Citing a Hindu “no butchery” clause, Suvir cops out of the challenge, making a salad with a jar of live horned worms that diners can choose to kill and torch themselves. Guest judge My Cock takes him up on the challenge, in a somewhat squirm-inducing moment. CORRECTION: “Guest judge Myke Hawke.”

Hugh takes the prize with fried tempura crickets and a sunchoke purée.

Cook a course of your choosing to be part of a 10-course meal for 50 guests. There are curve balls, but they feel phoned in. Ooh, dinner gets served 30 minutes earlier than expected, leaving you a mere two and a half hours to make a single course. Even the contestants have a hard time seeming stressed about this. How about some interesting curve balls? Ten-year-olds shooting at you with paintball guns! Live, semidangerous snakes! Randomly electrified kitchen utensils!

The methadone stand-in for drama comes from Naomi, who is produced into seeming bossy when she is, in fact, merely organizing when courses will go out and who’s cooking what.

More legitimate drama: Suvir, who has become my least favorite person on the show, condescendingly talks smack about Celina’s chocolate pudding. He sets up his diss in terms of concern (he doesn’t really understand American “plastic-wrapped” pudding, having grown up eating only good, real pudding), and tut-tuttingly says, “I hope they don’t bash her for it.” Ugh. He also finds time to praise his own “Zen-like calm” in the kitchen.

The high point of the judging is when Saveur‘s James Oseland schools the whippersnappers from Grub Street and Restaurant Girl on how vegetables should be cooked (hint: more than the young whippersnappers think).

Simple, well-executed dishes well within the chefs’ comfort zones stand on the victors’ podium. Suvir’s chickpea-potato-yogurt chaat salad sounded good; Naomi’s celery soup with salsa verde and lemon oil was universally enjoyed and won the day.

It comes down to three not-very-terrible dishes. Mary Sue’s ceviche was described alternately as a bit underflavored and tasting too heavily of the pickled onions. John’s risotto with shiitake and prosciutto seemed kind of decent but kind of boring. Celina’s puddin’—inexplicably and consistently missing the “g”—with a ginger doughnut was a bit gritty, owing to an overdose of cocoa powder. With little explanation John gets kicked off the show.

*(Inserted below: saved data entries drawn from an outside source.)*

Compound & Symmetry & Case & Functional & Remark & Incompressibility [GPa] \\
\hline
B5Al3PSb7 & Pmm2 & - & PET-OMAD-S (machine-learned potential) & - & 80 \\
MgSi$_2$O$_5$ & Cmcm & - & MACE-MPA-0 (machine-learned potential) & - & 156 \\
silver aluminum telluride & Pna2$_1$ & - & DFT-PBEsol & - & 49 \\
EuMgBi$_2$ & I4/mmm & - & SevenNet-0 (machine-learned potential) & - & 24 \\
AgAlIBr$_3$ & P1 & - & PET-MAD-S 1.6 (machine-learned potential) & - & 8 \\
Ag$_2$CuIn$_4$ & C2/m & - & PET-OMat-S (machine-learned potential) & - & 53 \\
Ti$_3$Pt & Cmcm & on the lattice of Hf3Pt & DFT-PBEsol & - & 47 \\
Ni$_2$AgAl$_5$ & Imm2 & - & EAM (force field) & doubtful: it relaxed to a cell whose proportions differ from the given one's by over 8% & 102 \\
SrAg$_2$F$_8$ & I422 & - & PET-MAD-S 1.6 (machine-learned potential) & - & 31 \\
Sc$_3$AuGa$_3$Ge$_2$ & P$\bar{6}$2m & - & DFT (r2SCAN) & - & 94 \\
Cs2Sr2STe2 & C2/m & - & MACE-MPA-0+D3(BJ) (machine-learned potential) & - & 18 \\
Pb$_3$HgTe$_4$ & P1 & P1 order with 46% unlike pairs & GFN1-xTB (tight binding) & doubtful & 86 \\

Simulation summary

At the HSE06 ΔSCF on r2SCAN+rVV10 geometries level, a C atom (in C5H9N2, which has no bond to the surface; bonded to H, C and N; one of 2 alike) of reacted 1,3-dimethylimidazol-2-ylidene (turned into C5H9N2 (with H from the slab, with no bond to the surface)) on α-cristobalite SiO2(101) with 4.9 Q³ silanols/nm² (surface concentration Γ = 0.61 nm⁻²) (remark: not checked against measurements; other products may be lower) shows a core-level C 1s binding-energy shift (relative to C bonded to H, C and N in gaseous IMe) of 1.31 eV.
At the RPBE//rev-vdW-DF2 level, the reaction Ru(dmpd)* → Ru* + dmpd* on Ru(10-15) (dmpd: 2,4-dimethylpentadienyl) (remark: an earlier saddle may be higher) shows a forward activation barrier from the adsorbed reactant of 0.39 eV.
At the r2SCAN+SOC level, LaCu2Sn2 (space group P4/nmm) (r2SCAN lattice parameters and atomic positions) shows a ⟨v_F⟩ of 6.79 ×10⁵ m/s.
According to ωB97M-V/SMD//B3LYP-D4, the transition state in the aqueous oxidation of the Si-H bond of Si(GeH3)(SiH3)2-H (a cluster model of SiGe) by H2O2 (3 further explicit waters, etchant at 1 mol/L, one-step oxidation; at this point: Si-O forms, H-O forms, Si-H breaks, O-O breaks and 4 H transfers) (remark: probably too high, as this functional overestimates saddles with a long O-O bond) has a Wiberg bond order between the central Si and the leaving H of 0.54, an IAO net charge q(Si) of the central atom of 0.08 e, an IAO charge q(H) of the leaving atom of 0.06 e and a bond order (Wiberg) of the nascent Si–O bond of 0.14.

r2SCAN+rVV10 gives an unsupported 6-cation-layer ZrO₂ (010) slab cleaved from the antipolar Pbca phase (indexed on a 10.1 × 5.3 × 5.1 Å cell, at +1.5% biaxial strain, bare) (remark: not checked against measurements) a bulk in-plane stress parallel to the 5.16 Å cell axis at the film's strain (negative if compressive) of 6.14 GPa, a σyy of the identically strained bulk (in-plane y ⊥ 5.16 Å lattice vector, tensile > 0) of 5.73 GPa, a magnitude of σxy in the identically strained bulk (x along the 5.16 Å cell edge, y in-plane) of 0.00 GPa, a surface stress component parallel to the 5.16 Å lattice vector (positive = tensile) of -2.07 N/m, a surface stress in the in-plane direction orthogonal to the 5.16 Å edge of the surface cell (positive values tensile) of -3.76 N/m and an absolute off-diagonal component of the surface stress tensor, with one axis along the 5.16 Å cell edge of 0.01 N/m.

Calculated properties

## atokite (Pd3Sn)
DFT (PBEsol) results
remark: without LO-TO splitting
highest phonon wavenumber at q = 0 (without LO–TO splitting): 201 cm⁻¹

## Sr2HfTiO6 [Amm2, no. 38], sheared by +1.5% between the [001] and [100] axes
mBJ results
remark: doubtful
harmonic mean of the directional hole effective masses: 1.603 mₑ

## Cd5MgS5Se [P3m1, no. 156], under 0.5 GPa pressure
MACE-MPA-0 (machine-learned potential) results
volume per atom: 26.2 Å^3/atom

## fluorite-type SnO2 [Fm-3m]
vdW-DF-C09 results
volume per atom: 11.3 Å^3/atom
experimental value: SnO2 (P42/mnm): volume = 11.97 Å³/atom (diffraction)

## SnSSe, free-standing 2D crystal, both in-plane lattice constants changed by -1%
CHGNet 0.3.0 (machine-learned potential) results
energy difference ΔE with respect to the unstrained lattice: 0.708 meV/atom
average in-plane stress σ2D (+ tensile, − compressive): -0.275 N/m

## NiMn [Amm2], at 10 GPa
SevenNet-l3i5 (machine-learned potential) results
volume per atom: 10.4 Å^3/atom
experimental value: NiMn (P4/mmm) at ambient pressure: volume = 11.89 Å³/atom (diffraction)

## In3GaAl2N6 [P3m1, no. 156], +1.5% (10-10) biaxial strain, out-of-plane dimension fixed
HSE06@PBE results
calculated smallest direct gap: 1.098 eV

## Ni4TiSiO8 [F-43m, no. 216]
rigid-ion Morse (force field) results
volume per atom: 10.1 Å^3/atom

At the r2SCAN+D3(BJ) level, the Pd$_{2}$AgSn$_{4}$(10-11) surface (space group R-3m) (slab thickness = 3.7 Å) (remark: doubtful) shows a DOS within ~0.2 eV of E$_{F}$ of 0.679 states/eV per atom.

First-principles data

copper niobate (P-1, #2) was studied in r²SCAN, where its effective mass of electrons equals 6.80 m_0. Within HSE, weberite-type O7Sm3Ta (C2221, #20) (remark: 4f levels left out) is found to have a computed energy band gap of 5.12 eV.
crystal  space group  case  functional  result
ordered Hg0.25Zn0.75Te  I-42m  carriers: both  HSE06 hybrid DFT  smallest HSE06 direct gap between the first and second conduction bands near the band edge 1.02 eV; minimum vertical separation between the two lowest conduction bands near the CBM (HSE06, up to 5 eV) 1.02 eV; HSE06 hole effective mass along the lightest direction 0.44 m_0; largest principal hole effective mass (HSE06) 0.45 m_0; hole density-of-states effective mass (HSE06) 0.48 m_0; assured m*_DOS,h (HSE06) 0.48 m_0
FeCoB2  Pmc21  (102) surface  r2SCAN meta-GGA  E_surf 2.20 J/m^2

## BaCa2S3 in P-3m1, #164, conduction electrons
HSE06+SOC results
maximum PF/τ at 300 K: 10 ×10¹⁰ W/(m K² s)
maximum PF/τ at 600 K: 28 ×10¹⁰ W/(m K² s)
maximum PF/τ at 900 K: 49 ×10¹⁰ W/(m K² s)

## BaPb in Cmcm
HSE06+SOC results
σ_aa/τ at zero doping and T = 300 K: 90 ×10¹⁸ per Ω m s
σ_aa/τ at zero doping and T = 600 K: 90 ×10¹⁸ per Ω m s
σ_aa/τ at zero doping and T = 900 K: 91 ×10¹⁸ per Ω m s
intrinsic electrical conductivity in the b direction divided by the relaxation time at 300 K: 23 ×10¹⁸ per Ω m s
intrinsic electrical conductivity in the b direction divided by the relaxation time at 600 K: 24 ×10¹⁸ per Ω m s
intrinsic electrical conductivity in the b direction divided by the relaxation time at 900 K: 26 ×10¹⁸ per Ω m s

Pd5SiV (P4/mmm), at the lattice parameters of TiPd5Si by r²SCAN+D3(BJ)-ATM -> D(E) averaged from about 0.2 eV below to about 0.2 eV above EF 0.322 states/eV per atom, spin polarization near EF 55.78 %, largest local spin magnetic moment μ_spin 1.753 Bohr magnetons
Al8AsN2P4Sb (Fmm2), +3% strain applied along the [001] axis by DFT (r2SCAN) -> computed smallest direct gap 0.387 eV
C2O4P4Se3 (C2/c) by r²SCAN+D4 -> computed smallest direct gap 0.814 eV
CoGe4Ni2 (C2/m) by DFT (PBEsol) -> computed electronic band gap 0.0 eV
With r2SCAN on r2SCAN+rVV10 geometries, we obtain for intact adsorbed acetylacetone (enol) on adsorbate-free Ru (0001) facet (θ = 0.99 nm⁻²) a work function of the adsorbate-covered surface of 3.90 eV.
Calculations on the adsorbed product of the step MoO2Cl2 → MoO2Cl* + Cl* on adsorbate-free Rh (111) facet (θ = 1.01 nm⁻²) with r2SCAN on r2SCAN+rVV10 geometries (remark: the product may have lower forms) yield a work function of the adsorbate-covered surface of 5.43 eV.
Calculations on intact adsorbed N2O on Ir(111) with a quarter monolayer of O adsorbed at fcc hollows in a (2×2) pattern (θ = 0.98 nm⁻²) with r2SCAN on r2SCAN+rVV10 geometries (remark: at best metastable, as a reacted form is lower) yield a work function of the adsorbate-covered surface of 5.44 eV.
Calculations on intact adsorbed GaCl on adsorbate-free Cu (111) facet (θ = 1.14 nm⁻²) with r2SCAN on r2SCAN+rVV10 geometries yield a work function of the adsorbate-covered surface of 5.22 eV.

Simulation summary

We ran PBEsol on HSE06 geometries on Ni on Hf's site in monoclinic HfO2 in P21/c (charge 0, spin 1, about C1 symmetry, nucleus: O with 3 Hf at 2.03 to 2.16 Å, 4.5 Å from the atom with the most spin) (remark: the ground state is unsure; not a gapped ground state in this method) and found that its ¹⁷O hyperfine coupling (A_xx + A_yy + A_zz)/3 is -1.73 MHz, its ¹⁷O axial hyperfine parameter b with A∥ = a + 2b is -4.15 MHz, its ¹⁷O NQCC is -1.08 MHz and its Voronoi spin population of the atom is 0.051 electrons.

Simulation summary

Within PBEsol, SmTeF in P4/nmm, No. 129 is found to have a theoretical density of 7.726 g/cm3, an average nearest-neighbor distance of 2.737 Å, a lattice parameter along the a axis of 4.097 Å, a c-axis length of 7.605 Å and a Te-site bond length averaged over the 13 nearest neighbours of 3.396 Å.

Cr3Ni in Pm-3n, No. 223 (-1% (001) biaxial strain) was studied in r²SCAN, where its theoretical density equals 8.214 g/cm3, its average nearest-neighbor distance equals 2.269 Å, its minimum distance from Ni to its nearest neighbors equals 2.465 Å, its longest Ni–neighbour distance in the first coordination sphere equals 2.491 Å and its (001) out-of-plane strain equals 0.671 %.

Within r²SCAN, Ca2Ni3CuSnSi in P3m1 is found to have a theoretical density of 5.216 g/cm3, an average nearest-neighbor distance of 2.526 Å, a lattice parameter along the a axis of 4.173 Å, a c-axis length of 9.848 Å and a Sn-site bond length averaged over the 6 nearest neighbours of 2.445 Å.

Within r²SCAN, TiCoAl2 in P4/mmm, No. 123 is found to have a theoretical density of 4.908 g/cm3, an average nearest-neighbor distance of 2.538 Å, a lattice parameter along the a axis of 2.811 Å, a c-axis length of 6.886 Å and a Co-site bond length averaged over the 12 nearest neighbours of 2.568 Å.

Ge3SSe5 in P31m, No. 157 was studied in r²SCAN+D3(BJ), where its theoretical density equals 5.326 g/cm3, its average nearest-neighbor distance equals 2.492 Å, its lattice parameter along the a axis equals 6.172 Å, its c-axis length equals 6.095 Å and its Ge-site bond length averaged over the 6 nearest neighbours equals 2.529 Å.

Within r²SCAN, Ag4Mg5Al in P4/mmm is found to have a theoretical density of 5.300 g/cm3, an average nearest-neighbor distance of 2.856 Å, a lattice parameter along the a axis of 3.244 Å, a c-axis length of 17.27 Å and a Mg-site bond length averaged over the 12 nearest neighbours of 2.996 Å.

Ba4CuAgSi6 in Fmm2, No. 42 was studied in PBEsol, where its theoretical density equals 4.926 g/cm3, its average nearest-neighbor distance equals 2.734 Å, its lattice parameter along the a axis equals 8.412 Å, its b-axis length equals 9.815 Å, its c-axis length equals 14.52 Å and its Ag-site bond length averaged over the 3 nearest neighbours equals 2.502 Å.

Within HSE06, AgCd2SbSe4 in Cm is found to have a theoretical density of 5.544 g/cm3, an average nearest-neighbor distance of 2.633 Å, a lattice parameter along the a axis of 15.53 Å, a b-axis length of 4.355 Å, a c-axis length of 7.214 Å and a β angle of the conventional unit cell of 108.9 degrees.

Within PBEsol, U3Os2NiAl3 in P-62m is found to have a theoretical density of 12.98 g/cm3, an average nearest-neighbor distance of 2.660 Å, a lattice parameter along the a axis of 6.833 Å, a c-axis length of 3.904 Å and an Os-site bond length averaged over the 9 nearest neighbours of 2.784 Å.

Pt4In3Ge in I4/mmm, No. 139 was studied in PBEsol, where its theoretical density equals 14.55 g/cm3, its average nearest-neighbor distance equals 2.792 Å, its lattice parameter along the a axis equals 4.622 Å, its c-axis length equals 12.79 Å and its Ge-site bond length averaged over the 8 nearest neighbours equals 2.782 Å.

VP2O6F2 in P-3, No. 147 was studied in r²SCAN+D3(BJ), where its theoretical density equals 3.004 g/cm3, its average nearest-neighbor distance equals 1.551 Å, its lattice parameter along the a axis equals 4.979 Å, its c-axis length equals 6.357 Å and its V-site bond length averaged over the 6 nearest neighbours equals 1.906 Å.

CsRbAgBi in Ama2, No. 40 was studied in HSE06, where its theoretical density equals 5.152 g/cm3, its average nearest-neighbor distance equals 3.345 Å, its lattice parameter along the a axis equals 6.883 Å, its b-axis length equals 8.678 Å, its c-axis length equals 11.55 Å and its minimum distance from Bi to any other atom equals 2.792 Å.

Viewers are left confused—not enraged, not even necessarily irritated—but certainly confused by the judges’ decision. On one hand, you’ve got a boring but well-carried-off risotto, generally acknowledged as decent (“Perfectly good,” I think James Oseland called it). On the other hand, an even more unambitious, “gritty” chocolate “puddin’,” flawed and boring. Why did the risotto go home? Total mystery. Weird call, judges and/or producers.